Although it’s impossible to predict what that breakthrough could be, advanced modulation formats, which make more efficient use of fibre spectrum, are definitely part of the picture, and so is photonic integration. “It is absolutely clear in my mind that substantial integration is going to be critical [to high-capacity transmission],” he said.
Ultimately Alferness believes that optical components will be integrated with electronics. “I think 10 years ago we thought optics had all the answers, now I think optics and electronics are going to have to work together,” Alferness proposed.
The marriage of optics and electronics could take place in either indium phosphide materials and silicon photonics, which could turn out to be very interesting technology race. However, the horizontal nature of the business model will complicate the investment case for new components technologies, he warns.
The next 10 years
Here’s Alferness’ take on other trends for the industry over the next 10 years:
- On the overall network: It will be one network. Increasingly the data layer and the optical layer are converging. If we have intelligent routers at the edge of the network, the efficiency of that network is going to be improved.
- On green issues: Energy and carbon footprint will be critically important as we design new optical systems, and it will influence the decisions that are made on technology, particularly decisions about architecture.
- On WDM-PON: WDM-PON will happen at least to enterprises if not to homes.
- On wireless: Wireless needs an interconnection network, which is provided by optical. Fibre networks that go out to homes will also go out to wireless base stations to provide backhaul.
- On multiple antennas: Base stations should talk to each other. 3–5 base stations could provide communications to a single user, by strengthening the signal instead of interfering with one another. But they can only do that if there is an ubiquitous low-cost interconnect between base stations, and that’s optical, obviously.
- On network storage: Increasingly we will put storage in the network, closer to the end user to reduce transmission requirements. But its’ a wild card: more storage in the network means more content will available to users, which will help to drive traffic.
- On telepresence: We need to offer people the opportunity to really get together without travelling, whether that’s telepresence or something else. We have flattened the world, and built a global community, and people will be looking for more personal ways to communicate.
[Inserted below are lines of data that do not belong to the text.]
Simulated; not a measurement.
{"formula": "Ce2EuSi2S8", "space_group": "Cc", "property": "magnetic ground state among collinear orders", "method": {"name": "r²SCAN", "program": "dft", "known_error": "On compounds of Ce, Yb and the actinides in our tests, it told rightly whether a magnet has a net moment or is an antiferromagnet in 29 of 41, and gave moments to 30 of 43 that have no magnetic order. Its competing phases and elements may have used any of our builds. Put on one zero, their energies agreed within 0.13 meV per atom in nine of ten, but about one magnetic run in fifty ended in another state."}, "notes": ["The moments are spins alone, and a site's is that within a sphere whose radius is about 0.4 of its atom's shortest bond.", "A label such as Ce1 counts that element's sites, in the structure's order.", "r²SCAN leaves the 4f electron of trivalent Ce at the Fermi level, which can make an insulator a metal. A partly filled 4f shell has several states in r²SCAN, and a calculation can end in one that is up to 0.1 eV per atom above the lowest. r²SCAN can make the volume of a compound of divalent Eu 5% too small.", "r²SCAN puts europium's filled 4f states too high, so the real gap may be much wider than r²SCAN's.", "The moment on Ce is the spin alone, without the orbital moment, which opposes the spin and is usually larger."], "caution": "Some of these results are doubtful; see the notes after them.", "values": {"magnetic_order": "ferromagnetic", "kind_of_order_is_decided_in_this_method": true, "net_moment_μB_per_formula_unit": 9.0, "magnetisation_T": 0.33, "site_moments_μB": {"Ce1": 1.03, "Ce2": 1.02, "Eu": 6.81}, "list_of_orders": [{"order": "parallel spins", "energy_meV_per_magnetic_atom": -5.4}, {"order": "spins opposed in half of the Ce1–Ce2 pairs at 4.90 Å, half of the Ce2–Eu pairs at 5.01 Å, none of the Ce1–Eu pairs at 5.22 Å, all of the Ce2–Ce2 pairs at 5.43 Å, none of the Ce1–Eu pairs at 5.43 Å and none at 5.45 Å", "energy_meV_per_magnetic_atom": -4.4}, {"order": "spins opposed in half of the Ce1–Ce2 pairs at 4.90 Å, none of the Ce2–Eu pairs at 5.01 Å, half of the Ce1–Eu pairs at 5.22 Å, none of the Ce2–Ce2 pairs at 5.43 Å, half of the Ce1–Eu pairs at 5.43 Å and half at 5.45 Å", "energy_meV_per_magnetic_atom": -3.9}, {"order": "spins opposed in all of the Ce1–Ce2 pairs at 4.90 Å, all of the Ce2–Eu pairs at 5.01 Å, all of the Ce1–Eu pairs at 5.22 Å, all of the Ce2–Ce2 pairs at 5.43 Å, none of the Ce1–Eu pairs at 5.43 Å and all at 5.45 Å", "energy_meV_per_magnetic_atom": -3.1}, {"order": "Ce opposed to Eu (spins opposed in none of the Ce1–Ce2 pairs at 4.90 Å, all of the Ce2–Eu pairs at 5.01 Å, all of the Ce1–Eu pairs at 5.22 Å, none of the Ce2–Ce2 pairs at 5.43 Å, all of the Ce1–Eu pairs at 5.43 Å and all at 5.45 Å)", "energy_meV_per_magnetic_atom": 0}]}, "structure": {"cell": {"a": 15.604, "b": 9.088, "c": 10.298, "beta": 119.71}, "sites": [["Ce", "4a", 0, 0.0628, 0], ["Ce", "4a", 0.1561, 0.4056, 0.5034], ["Eu", "4a", 0.3368, 0.0834, 0.0082], ["Si", "4a", 0.0897, 0.2556, 0.7754], ["Si", "4a", 0.4099, 0.2567, 0.7319], ["S", "4a", 0.0549, 0.1585, 0.3091], ["S", "4a", 0.0866, 0.4757, 0.7043], ["S", "4a", 0.1639, 0.1251, 0.6904], ["S", "4a", 0.1648, 0.2532, 0.014], ["S", "4a", 0.3312, 0.2581, 0.4933], ["S", "4a", 0.3324, 0.3955, 0.8039], ["S", "4a", 0.425, 0.0437, 0.8206], ["S", "4a", 0.4466, 0.331, 0.1941]], "relaxed_in": "r²SCAN", "starting_structure": "a guess, made by putting other elements into another crystal's structure, and relaxing or resizing it with learned potentials"}, "ground_state": {"method": "r²SCAN", "program": "dft", "energy_above_hull_meV_per_atom": 0}, "notes_on_the_results": {"notes": ["By their coarse meshes of k-points, the list's energies can be several meV off.", "The pairs that S bridges at over 140° are Ce–S–Ce at 5.43 Å (141°) and 5.46 Å (142°).", "This is the lowest state found from 30 collinear starts. The list's distances and energies, per Ce or Eu atom, are from rougher runs with fewer k-points, on the structure relaxed from parallel spins. With the full k-points, and relaxed only where that promised a gain, the best other state lies 1.4 meV per Ce or Eu atom higher. The list leaves out further states, from −3.7 up."]}}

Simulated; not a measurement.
{"formula": "Ta2FePtSn2", "space_group": "I-42d", "property": "Seebeck coefficient against doping and temperature", "of": {"carriers": "holes"}, "method": {"name": "Boltzmann equation at a constant relaxation time, on HSE06's bands with spin–orbit coupling, as our own script fitted them to its levels and r²SCAN's", "program": "The DFT code and BoltzTraP2 26.3.1", "known_error": "In our tests on 16 doped crystals with gaps under 1 eV in r²SCAN, it missed 66 measured coefficients by 20 μV/K in the median, and nine in ten by under 70."}, "notes": ["BoltzTraP2 interpolated the bands from 133 k-points that symmetry leaves distinct, and misses further points near the edges by about 2 meV.", "In an intermetallic compound of a transition metal, HSE06 can make the gap far too wide.", "Each mass is that of one parabolic band with as many holes and the same conductivity or Seebeck coefficient.", "The values without an axis are for grains of all orientations side by side.", "While one sign of carrier conducts, the coefficient depends on how the relaxation time changes with energy, and not on its length. The second set of values has scattering in proportion to the density of states, which in doped crystals missed measurements by more, nearly always falling short, and sometimes had the wrong sign.", "Doping only moves the Fermi level in the static crystal's bands, which is crude at 10²¹ per cm³. Phonon drag and polarons are left out, and whether the crystal can be so doped or so heated isn't calculated.", "The remaining notes are on the crystal's structure and ground state.", "r²SCAN puts the magnetic metals Cr, Fe and Co too low in energy beside many of their compounds, so one that has been made can seem unstable, most of all where that element is among its competing phases.", "In an intermetallic compound, boride, carbide or silicide of a transition metal, the gap in r²SCAN can be too wide as well as too narrow."], "caution": "Some of these results are doubtful; see the notes after them.", "values": {"net_doping_per_cm3": [1e+18, 1e+19, 1e+20, 1e+21], "seebeck_coefficient_microvolt_per_K": {"300 K": [667, 468, 270, 85], "600 K": [738, 540, 342, 155], "900 K": [764, 589, 392, 201]}, "seebeck_coefficient_with_scattering_by_density_of_states_microvolt_per_K": {"300 K": [645, 447, 249, 58], "600 K": [699, 501, 302, 107], "900 K": [639, 537, 340, 145]}, "seebeck_coefficient_by_axis_microvolt_per_K": {"a": {"300 K": [669, 471, 272, 87], "600 K": [739, 541, 343, 155], "900 K": [768, 588, 390, 199]}, "c": {"300 K": [635, 436, 240, 58], "600 K": [722, 524, 327, 162], "900 K": [693, 607, 412, 237]}}, "conductivity_over_relaxation_time_1e18_per_ohm_m_s": {"300 K": [0.018, 0.18, 1.8, 19], "600 K": [0.018, 0.18, 1.8, 17], "900 K": [0.017, 0.17, 1.7, 16]}, "conductivity_over_relaxation_time_by_axis_1e18_per_ohm_m_s": {"a": {"300 K": [0.025, 0.25, 2.5, 27], "600 K": [0.025, 0.25, 2.5, 25], "900 K": [0.024, 0.24, 2.4, 23]}, "c": {"300 K": [0.0037, 0.037, 0.36, 2.7], "600 K": [0.003, 0.03, 0.3, 2.6], "900 K": [0.003, 0.028, 0.28, 2.7]}}, "undoped_seebeck_coefficient_microvolt_per_K": {"900 K": -218}, "undoped_seebeck_coefficient_with_scattering_by_density_of_states_microvolt_per_K": {"900 K": -606}, "undoped_seebeck_coefficient_by_axis_microvolt_per_K": {"a": {"900 K": -100}, "c": {"900 K": -678}}, "undoped_conductivity_over_relaxation_time_1e18_per_ohm_m_s": {"900 K": 0.004}, "undoped_conductivity_over_relaxation_time_by_axis_1e18_per_ohm_m_s": {"a": {"900 K": 0.0047}, "c": {"900 K": 0.0024}}, "undoped_carriers_of_each_sign_per_cm3": {"900 K": 8.4e+16}, "fermi_level_below_the_valence_band_top_eV": {"300 K": [-0.14, -0.08, -0.02, 0.09], "600 K": [-0.33, -0.21, -0.08, 0.07], "900 K": [-0.53, -0.36, -0.17, 0.03]}, "conductivity_mass_in_electron_masses": {"300 K": [1.6, 1.6, 1.6, 1.5], "600 K": [1.6, 1.6, 1.6, 1.6], "900 K": [1.7, 1.7, 1.7, 1.8]}, "seebeck_mass_in_electron_masses": {"300 K": [3.8, 3.8, 3.7, 3.0], "600 K": [3.3, 3.3, 3.3, 3.2], "900 K": [3.3, 3.3, 3.2, 3.2]}, "highest_power_factor_over_relaxation_time_1e10_W_per_m_K2_s": {"300 K": 17, "600 K": 42, "900 K": 65}, "doping_at_that_power_factor_per_cm3": {"300 K": 4e+20, "600 K": 1e+21, "900 K": 1e+21}, "seebeck_coefficient_at_that_power_factor_microvolt_per_K": {"300 K": 162, "600 K": 155, "900 K": 201}, "gap_of_these_bands_eV": 1.33}, "structure": {"cell": {"a": 6.107, "c": 12.094}, "sites": [["Ta", "8d", 0.2348, 0.25, 0.125], ["Fe", "4a", 0, 0, 0], ["Pt", "4b", 0, 0, 0.5], ["Sn", "8d", 0.7638, 0.25, 0.125]], "relaxed_in": "r²SCAN", "starting_structure": "a calculated one from the Open Quantum Materials Database"}, "ground_state": {"method": "r²SCAN", "program": "dft", "energy_above_hull_meV_per_atom": 9, "magnetic_order": "none"}, "notes_on_the_results": {"notes": ["The bands are r²SCAN's, corrected by a fit to HSE06's own levels at 47 k-points. Near the edges the fit misses a point that is left out of it by about 13 meV, on average.", "The bands have a gap of 1.33 eV, against a gap of 0.94 eV in r²SCAN with spin–orbit coupling.", "Within 0.3 eV of their top, the valence bands have maxima at the zone-boundary point k = (0.5, 0.5, 0) (one valley, in one spin–orbit branch), at the zone-boundary point k = (0.5, 0.5, 0) (2 valleys, in one spin–orbit branch, 0.01 eV lower), at the zone-boundary point k = (0.5, 0.5, 0) (2 valleys, 0.02 eV lower), at the zone-boundary point k = (0.5, 0.5, 0.5) (2 valleys, in one spin–orbit branch, 0.15 eV lower) and further off at other points. Here k is in the reciprocal axes of the conventional cell. Near the valence band's top the fit misses one of HSE06's own levels by 45 meV, so a valley there may be only the fit's, and the holes' masses and coefficients may be well off. Valleys with a barrier of under 15 meV between them count as one. Where the coupling parts the spins, a valley that is named for a point may lie beside it.", "The undoped crystal's own electrons and holes change the coefficient by 10 μV/K or more up to 10¹⁸ per cm³ at 900 K, and the second set's often at heavier doping and lower temperature too. Those values hang on the gap, and on giving electrons and holes the same relaxation time.", "The undoped values hang on the gap, and the coefficient above all on the assumption that electrons and holes have the same relaxation time. At 900 K they hold only for a perfect crystal, since a real one's defects can outnumber so few carriers. At 300 and 600 K the gap is too wide for the sums to give them.", "The highest power factor is sought among the dopings of 10¹⁷ to 10²¹ per cm³ that give the coefficient the carriers' own sign, and leave the Fermi level within 0.5 eV of the gap. At 600 and 900 K it is still rising at one of those limits.", "The remaining notes are on the crystal's structure and ground state.", "The crystal lies 9 meV per atom above another structure of this formula, one from our own calculations in space group R3m."]}, "run_times": {"this_property": ["r²SCAN+SOC single point with band energies, 7 runs (12 atoms, 75 k-points): from 20 s (bands at 7 k-points) to 53 s (bands at 46 k-points) on 16 vCPUs (Intel Xeon), summing to 4.5 min.", "Gaussian-process model of a hybrid's correction to the bands, 4 runs: 1 to 2 s each on 4 vCPUs (AMD EPYC), summing to 5 s.", "HSE06+SOC single point with band energies, 4 runs (12 atoms, 16 k-points, light settings): from 5.7 min (bands at 9 k-points) to 8.2 min (bands at 12 k-points) on 16 vCPUs (Intel Xeon), summing to 27 min.", "BoltzTraP2, band interpolation and Boltzmann transport (12 atoms, 32 bands, 133 irreducible k-points): 6 s on 4 vCPUs (AMD EPYC).", "BoltzTraP2, band interpolation and search for valleys (12 atoms, 32 bands, 133 irreducible k-points): 2 s on 4 vCPUs (AMD EPYC).", "Together these used 8.4 vCPU-hours."]}}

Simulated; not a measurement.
{"formula": "Ru5GaAl6", "space_group": "Immm", "property": "optical response and colour of a metal", "method": {"name": "r²SCAN", "program": "dft", "known_error": "In our tests on 21 metals, its reflectance near 633 nm missed the measured one by 4 percentage points in the median, but by 19 to 28 in copper, TiN and AuAl₂, and in an earlier test by 38 in VN."}, "notes": ["The spectrum is that of independent particles, without local fields or spin–orbit coupling. The free electrons' damping isn't calculated, but taken as 0.1 eV. The transitions between bands are smeared by 0.1 eV, and their lifetimes, which would smooth peaks and dips, are left out.", "A reflectance is a flat surface's at normal incidence, and the colour is that of its mirror reflection in daylight. They and ε are means over polarisations. The film is free-standing and has that mean ε, and the sunlight is AM1.5G. The sphere is far smaller than the wavelength, and a value for a range is a mean over photon energy.", "The lowest plasmon is taken as the first energy at which ε₁ rises through zero with an ε₂ under 2, or under 5 if that zero is sharp. The strongest peak of energy loss can lie far higher. Over 8 eV ε₁ often grazes zero, so the plasmon can be many eV wide, and another zero could have counted. Its energy hasn't been tested against measurement."], "values": {"unscreened_plasma_energy_of_free_electrons_eV": 3.45, "least_unscreened_plasma_energy_over_polarisations_eV": 2.64, "polarisation_of_plasmon_and_onset": "along a", "lowest_plasmon_eV": 22.53, "interband_onset_eV": null, "reflectance_percent": {"450 nm": 44, "550 nm": 51, "633 nm": 54, "650 nm": 53}, "permittivity_at_633_nm": {"ε1": 2.2, "ε2": 22}, "interband_ε2": {"0.5 eV": 26, "0.75 eV": 25, "1 eV": 26, "1.25 eV": 28, "1.5 eV": 28, "2 eV": 21, "3 eV": 11, "5 eV": 7.6}, "colour_CIELAB": {"L*": 77, "a*": 0, "b*": 8, "C*": 8}, "sunlight_absorbed_by_an_opaque_piece_percent": 47, "daylight_through_a_10_nm_film_percent": 26, "width_of_hyperbolic_range_eV": 0.0, "absorption_of_a_small_sphere_in_water_um2_per_um3": {"400 to 700 nm": 16, "700 to 1350 nm": 4.7}, "mean_interband_ε2_from_800_to_2500_nm": 27}, "structure": {"cell": {"a": 4.217, "b": 6.19, "c": 12.399}, "sites": [["Ru", "2a", 0, 0, 0], ["Ru", "4i", 0, 0, 0.3536], ["Ru", "4j", 0.5, 0, 0.1716], ["Ga", "2d", 0.5, 0, 0.5], ["Al", "4h", 0, 0.2844, 0.5], ["Al", "8l", 0, 0.2323, 0.1748]], "relaxed_in": "r²SCAN", "starting_structure": "a calculated one from the Alexandria database"}, "ground_state": {"method": "r²SCAN", "program": "dft", "energy_above_hull_meV_per_atom": 8, "magnetic_order": "none"}, "notes_on_the_results": {"notes": ["The free electrons' plasma energy is 3.45 eV (4.5 along a, 2.6 along b and 2.8 along c). The plasmon is given for light polarised along a, where the crystal conducts best. That polarisation's ε₁ first rises through zero at 0.87 eV, but with an ε₂ of 13 that is too damped to count as a plasmon. The lowest zero that is sharp, or has little loss, is the plasmon at 22.53 eV.", "Up to 8 eV, the mean ε₂ of the transitions between bands has a local peak of 28 at 1.3 eV. For light polarised along a, the ε₂ of the transitions between bands is already over 1 at 0.3 eV, the lowest energy that is looked at, so no onset is given. A clear window, in which it stays under 1 just above the plasmon, is looked for only where the plasmon lies under 5 eV.", "At 633 nm, by axis, ε is 9.4 + 20i along a, −5.5 + 26i along b and 2.7 + 19i along c. Depending on the polarisation, it reflects 49% along a, 62% along b and 51% along c, a contrast of 13 points.", "The absorption of a small sphere of it in water has no strong, clear peak between 0.5 and 5 eV, but rises to 41 μm² per μm³ by 5 eV. The sphere's plasmon needs ε₁ near −3.5 and a small ε₂.", "From 1.64 eV to 3.12 eV, ε₁ is negative for one polarisation and positive for another, and that is the widest of several such stretches. But to count as hyperbolic it has to be larger in size than ε₂ in both, and no such range is 0.05 eV wide. Within that stretch it comes nearest at 2.40 eV, where ε is 1.1 + 16i along a, −4.9 + 15i along b and 3.8 + 13i along c."]}, "run_times": {"this_property": ["r²SCAN single point with independent-particle optics (12 atoms, 360 k-points, 76 empty bands, k·p interpolation between the k-points): 21 min on 4 vCPUs (AMD EPYC)."]}}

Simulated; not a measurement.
{"formula": "ZnCrP2O7", "space_group": "P-1", "property": "effective masses", "method": {"name": "r²SCAN+U without spin–orbit coupling or phonons, as the bare bands' conductivity masses, averaged over each edge's carriers at 300 K", "program": "The DFT code and BoltzTraP2 26.3.1"}, "notes": ["A carrier's mass is the harmonic mean over directions.", "The distance to the next band is the least at one k-point, among the states within 0.1 eV of the edge.", "The moments are held in their order, which a real crystal may have lost at 300 K. Another order, even of nearly the same energy, can halve or double a heavy mass.", "Values are capped at 50 mₑ. A heavier mass is only rough, and the interpolation's noise can make it far too light.", "These masses can depend strongly on the U, and with the same U two codes differed by a quarter in one of our tests. Real carriers in such a crystal may hop as small polarons, which are left out.", "Coordinates of k are in the reciprocal axes of the conventional cell.", "The remaining notes are on the crystal's structure and ground state.", "In our tests on oxides, the gap in r²SCAN with a U missed measured ones by 0.5 eV on average, and was about as often too wide as too narrow.", "r²SCAN+U can choose the wrong magnetic order, or give one to a crystal that really has none."], "caution": "Some of these results are doubtful; see the notes after them.", "values": {"electron_mass_mₑ": 0.54, "electron_masses_by_direction_mₑ": {"at 3° from the normal to the bc plane": 0.5, "at 20° from b": 0.51, "at 11° from [01−1]": 0.62}, "electron_density_of_states_mass_mₑ": 0.53, "effective_density_of_conduction_states_at_300_K_per_cm3": 9.7e+18, "conduction_bottom_at": "Γ", "distance_to_the_next_conduction_band_of_its_spin_eV": 0.33, "hole_mass_mₑ": 36, "hole_masses_by_direction_mₑ": {"at 5° from [01−1]": 18, "at 11° from a": 38, "at 16° from [011]": "over 50"}, "hole_density_of_states_mass_mₑ": 18, "effective_density_of_valence_states_at_300_K_per_cm3": 1.9e+21, "valence_top_at": "zone-boundary point k = (0.5, 0.5, 0)", "distance_to_the_next_valence_band_of_its_spin_eV": 0.55}, "structure": {"cell": {"a": 6.24, "b": 6.359, "c": 7.136, "alpha": 69.93, "beta": 75.1, "gamma": 81.16}, "sites": [["Zn", "2i", 0.0681, 0.212, 0.3058], ["Cr", "2i", 0.3265, 0.407, 0.7256], ["P", "2i", 0.1656, 0.7106, 0.2649], ["P", "2i", 0.3921, 0.8626, 0.8202], ["O", "2i", 0.0054, 0.5619, 0.2468], ["O", "2i", 0.048, 0.87, 0.3847], ["O", "2i", 0.2528, 0.718, 0.7684], ["O", "2i", 0.257, 0.8761, 0.0446], ["O", "2i", 0.3494, 0.562, 0.3565], ["O", "2i", 0.385, 0.1032, 0.6879], ["O", "2i", 0.3789, 0.2458, 0.1533]], "relaxed_in": "r²SCAN+U (U = 1 eV on Cr)", "starting_structure": "a calculated one from the Materials Project"}, "ground_state": {"method": "r²SCAN+U", "program": "dft", "energy_above_hull_meV_per_atom": 40, "magnetic_order": "antiferromagnetic"}, "notes_on_the_results": {"notes": ["Holes, whose edge lies at the zone-boundary point k = (0.5, 0.5, 0): 18.4 mₑ at 5° from [01−1], 37.6 at 11° from a and 400 at 16° from [011], with a harmonic mean of 35.9. Their density-of-states mass, with all bands and valleys, is 18.0 mₑ. At the edge's own wavevector, the next band of its spin lies 0.69 eV lower. Among the states within 0.1 eV of the edge, that vertical distance falls to about 0.55 eV.", "The remaining notes are on the crystal's structure and ground state.", "Another structure of this formula, one from the Materials Project in space group P-1 too but with its atoms arranged differently, lies 12 meV per atom below the crystal."], "on_the_method": {"known_error": "We have no test on magnets or on bands as narrow as its holes', whose masses depend strongly on the functional and the U, and whose real carriers often hop as small polarons."}}, "run_times": {"this_property": ["r²SCAN+U single point with band energies, 5 runs (22 atoms, 168 k-points, spin-polarised): from 66 s (bands at 150 k-points) to 1.8 min (bands at 320 k-points) on 16 vCPUs, summing to 6.8 min.", "BoltzTraP2, band interpolation and Boltzmann transport (22 atoms, 6 bands, 419 irreducible k-points): 10 s on 4 vCPUs (AMD EPYC).", "Together these used 1.8 vCPU-hours."]}}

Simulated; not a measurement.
{"series": "Binding of L, with a charge of −1, to give Mo(III) with 2 × L, at a net charge of +1", "what_changes": "the ligand L", "about": "These values are gathered from the members' own records, and the series may have further members that aren't given here. A pair of members is compared in the methods that have both. The methods disagree on it if two put it in opposite orders, each by more than any stated margin, and it's otherwise too close to tell if one is within that margin. Signs are counted likewise. A percentage is null where the mean size is within the margin. Agreement between methods doesn't show that they're right.", "quantities": [{"quantity": "log₁₀ K of binding, with 12 outer waters", "methods_and_checks": ["Single points in def2-TZVPD and SMD water, with any CCSD(T) near its basis limit, on B3LYP-D4's structures and vibrations of the lowest forms that a learned potential proposed, at 25 °C. Any CCSD(T) has ωB97M-V's outer waters. All methods share their arrangements, which scatter by about 6 kJ/mol a solute, so small differences between members may be chance. Against 287 binding constants that were measured, or follow from measured constants, ωB97M-V's values with 12 outer waters were 1.8 powers of ten off on average (52% of their mean size), with a mean error of +0.6. The other methods' average misses were: PBE0-D3(BJ) 2.2, r²SCAN-D4 1.9, CCSD(T) 2.3 (on 87). Between like-charged cases that differ only in the ion or the ligand, the 938 changes were off by 89% of their measured mean size, and 88% of the 490 of a power of ten or more had the right sign. Within one oxidation state, the 929 changes were off by 90% of their measured mean size, and 88% of the 481 of a power of ten or more had the right sign. The check of ωB97M-V, whose marks were 2 powers of ten, 50% and 85%, was missed."], "members": [{"member": "chloride, as Cl⁻", "note": "[MoCl(H₂O)₅]²⁺ + Cl⁻ ⇌ [MoCl₂(H₂O)₄]⁺ + H₂O.", "ωB97M-V": 0.4, "PBE0-D3(BJ)": 1.1, "r²SCAN-D4": 0.6}, {"member": "fluoride, as F⁻", "note": "[MoF(H₂O)₅]²⁺ + F⁻ ⇌ [MoF₂(H₂O)₄]⁺ + H₂O.", "ωB97M-V": 3.4, "PBE0-D3(BJ)": 2.7, "r²SCAN-D4": 2.7}], "agreement": {"margin": 0.5, "all methods": {"on_each_member's_sign": {"agree": 1, "disagree": 0, "too_close_to_tell": 1}, "on_each_pair's_order": {"agree": 1, "disagree": 0}}, "PBE0-D3(BJ) against ωB97M-V": {"on_each_member's_sign": {"agree": 1, "disagree": 0, "too_close_to_tell": 1}, "on_each_pair's_order": {"agree": 1, "disagree": 0}, "mean_difference": 0.0, "mean_absolute_difference_as_percent_of_the_mean_size": 36.8, "mean_absolute_difference_in_changes_between_members_as_percent_of_their_mean_size": 46.7}, "r²SCAN-D4 against ωB97M-V": {"on_each_member's_sign": {"agree": 1, "disagree": 0, "too_close_to_tell": 1}, "on_each_pair's_order": {"agree": 1, "disagree": 0}, "mean_difference": -0.25, "mean_absolute_difference_as_percent_of_the_mean_size": 23.7, "mean_absolute_difference_in_changes_between_members_as_percent_of_their_mean_size": 30.0}}}, {"quantity": "log₁₀ K of binding, with no outer waters", "methods_and_checks": ["Single points in def2-TZVPD and SMD water, with any CCSD(T) near its basis limit, on B3LYP-D4's structures and vibrations of the lowest forms that a learned potential proposed, at 25 °C. Against 287 binding constants that were measured, or follow from measured constants, ωB97M-V's values with no outer waters were 8.1 powers of ten off on average (232% of their mean size), with a mean error of +8.0. The other methods' average misses were: PBE0-D3(BJ) 8.8, r²SCAN-D4 8.8, LC-ωPBE-D3(BJ) 8.8, CCSD(T) 9.5 (on 126). Between like-charged cases that differ only in the ion or the ligand, the 938 changes were off by 154% of their measured mean size, and 94% of the 490 of a power of ten or more had the right sign. Within one oxidation state, the 929 changes were off by 153% of their measured mean size, and 94% of the 481 of a power of ten or more had the right sign. The check of ωB97M-V, whose marks were 2 powers of ten, 50% and 85%, was missed."], "members": [{"member": "chloride, as Cl⁻", "note": "[MoCl(H₂O)₅]²⁺ + Cl⁻ ⇌ [MoCl₂(H₂O)₄]⁺ + H₂O.", "ωB97M-V": 11.3, "PBE0-D3(BJ)": 12.1, "r²SCAN-D4": 12.2, "LC-ωPBE-D3(BJ)": 11.6}, {"member": "fluoride, as F⁻", "note": "[MoF(H₂O)₅]²⁺ + F⁻ ⇌ [MoF₂(H₂O)₄]⁺ + H₂O.", "ωB97M-V": 19.2, "PBE0-D3(BJ)": 19.1, "r²SCAN-D4": 20.6, "LC-ωPBE-D3(BJ)": 18.2}], "agreement": {"margin": 0.5, "all methods": {"on_each_member's_sign": {"agree": 2, "disagree": 0}, "on_each_pair's_order": {"agree": 1, "disagree": 0}}, "PBE0-D3(BJ) against ωB97M-V": {"on_each_member's_sign": {"agree": 2, "disagree": 0}, "on_each_pair's_order": {"agree": 1, "disagree": 0}, "mean_difference": 0.35, "mean_absolute_difference_as_percent_of_the_mean_size": 3.0, "mean_absolute_difference_in_changes_between_members_as_percent_of_their_mean_size": 11.4}, "r²SCAN-D4 against ωB97M-V": {"on_each_member's_sign": {"agree": 2, "disagree": 0}, "on_each_pair's_order": {"agree": 1, "disagree": 0}, "mean_difference": 1.15, "mean_absolute_difference_as_percent_of_the_mean_size": 7.5, "mean_absolute_difference_in_changes_between_members_as_percent_of_their_mean_size": 6.3}, "LC-ωPBE-D3(BJ) against ωB97M-V": {"on_each_member's_sign": {"agree": 2, "disagree": 0}, "on_each_pair's_order": {"agree": 1, "disagree": 0}, "mean_difference": -0.35, "mean_absolute_difference_as_percent_of_the_mean_size": 4.3, "mean_absolute_difference_in_changes_between_members_as_percent_of_their_mean_size": 16.5}}}, {"quantity": "the product's shortest bond from the centre to that ligand, in Å", "methods_and_checks": ["B3LYP-D4 in C-PCM water, with no outer waters."], "members": [{"member": "chloride, as Cl⁻", "note": "In [MoCl₂(H₂O)₄]⁺.", "B3LYP-D4": 2.419}, {"member": "fluoride, as F⁻", "note": "In [MoF₂(H₂O)₄]⁺.", "B3LYP-D4": 1.987}]}]}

- On in-home networks: We will see wireless networks based on femtocell base stations. Initially the broadband connection in your home will backhaul the traffic, in future, femtocells may also serve traffic coming down your road.
- On quantum computing: Is it the Google of the next decade? Quantum computing enables massively parallel operations. It could perform searches several orders of magnitude faster than today’s searches, and in 10 years we’re going to need something that does searches that much faster.